First, identify if they are suffering. Are they upset about it? Is it deeply affecting them? Are they really struggling (*here are some signs to look for)? If the answer is no, and the child seems to be handling it quite well, then this might be a case of them simply ‘ironing out the wrinkles’. Whether it’s a new friendship or the dynamic of the friendship has changed, it sometimes takes time to get to know each other and learn how to get along.

‘Fiery Friendships’ are especially common for children with strong personalities who form friendships with kids similar to them. While they might click at first, they’ll naturally begin to butt heads. For these kids, the highs are high and the lows are low!

But, as parents and educators, we can rest easy if (1) the good times outweigh the bad times AND (2) they’re putting out their Friendship Fires® by working their way around the Friend-o-Cycle. If these two factors are present, then it sounds like they are figuring it out and it might just be a lifelong friendship in the making.

However, if a child is coming home in tears every day and really seem torn up about it, here are a few strategies to try as you coach them from the sidelines (Note: Log-in to your free family membership to access the activities):

  • “How can you spend less time in this friendship?”: Sometimes these volatile friendships are simply a product of spending too much time together. Help your child come up with a plan to decrease their daily dose of this friendship. Give this activity a try: Spending Less Time
  • “It’s time to get strategic in this friendship!”: Help your child get clear on what works and what doesn’t work in their friendship. When are they getting along? When are Friendship Fires igniting? Then, help them come up with a plan. Watch this video: Feel-Good Friendships
  • “Are they Friendship Fires or is it Mean-on-Purpose?”: It’s important that your child understands the difference between normal conflict (Friendship Fires®) versus intentionally rude, cruel, malicious behavior. Try this interactive tool: Friendship Fire or Mean-on-Purpose Advice
  • “Did you Talk-it-Out until the Fire-is-Out?”: Has your child truly talked to their friend to tell them how they’re feeling? Are they being honest with their friend or do they keep sweeping the issues under the rug? For parents, this might be an opportunity to plan a playdate or sleepover to create that one-on-one time with their friend. Role-play with them, so they can practise what they’ll say. School is a busy place and sometimes it’s hard for kids to find time to Talk-it-Out with a friend. Watch this video: Be a Friendship Ninja
  • “What colour friendships do you deserve?”: Ask them, “Let’s think about a friendship that goes from green to red, green to red, green to red on The Friend-o-Meter. What colour does that friendship average out at?” Help your child identify that friendship would average out in the Yellow-Zone. Remind them they deserve Green-Zone friendships in their lives! Try this activity: The Friend-o-Meter: Time to Chat!

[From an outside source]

r2SCAN gives a Zn atom (bonded to 4 O; 3.68 Å from the defect) at interstitial H (charge +1; as a hydroxyl; nearest metals Ga at 2.3 Å, Zn at 2.6 Å, Ga at 2.7 Å, Zn at 2.9 Å and Zn at 3.1 Å) in amorphous Ga-Zn oxide (Ga:Zn = 1:5) (remark: not checked against measurements; a learned potential made the glass; without the cell's charged background, about 0.2 eV higher per unit of positive charge; with the core hole its sign may differ) an initial-state Zn 1s binding-energy shift (relative to its element's mean in the defect-free film) of 0.18 eV and an initial-state Zn 1s binding-energy shift (relative to the same atom without the defect) of 0.03 eV.
rev-vdW-DF2 predicts that Ti4P3 [I-43d] (remark: not checked against measurements) has a harmonic enthalpy of formation at 298 K (from solid Ti and black phosphorus) of -1.206 eV/atom.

r2SCAN meta-GGA gives an unsaturated bond on a Ge atom bonded to three other Ge atoms, close to the interface of Al<sub>2</sub>O<sub>3</sub> on Ge(001) (0.7 Å into the Ge from interface 1, the upper (001) face of Ge against Al2O3, total charge 0, reaction: Ge• + H2O → Ge-OH + H) (remark: one path at one site in one model; the released atom ends up bonded, not free; the start is hardly a minimum; only H's modes are counted, with one too many at the saddle; not checked against measurements) a ZPE(TS) − ZPE(initial state), H isotope of -0.077 eV, a change in forward barrier height due to zero-point energy, deuterated of -0.055 eV, a zero-point contribution to the barrier of the back reaction with hydrogen of -0.117 eV, a ZPE correction to the reverse activation energy (D) of -0.082 eV, a ΔZPE of reaction for H of 0.039 eV and a ZPE correction to the reaction energy (D) of 0.028 eV.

While it’s normal for a friendship to have the occasional Friendship Fire®, a healthy friendship has been proven by Dr John Gottman’s research to have at least 5 positive (green) interactions for every 1 negative (red) interaction. These tricky friendships are a great opportunity for children to master their conflict-resolution skills and learn to foster healthy, feel-good friendships.

One thing we say to kids all the time is: “You teach people how to treat you!” When kids deal with their Friendship Fires® in a kind and respectful way, it deepens friendships creating closer & stronger connections.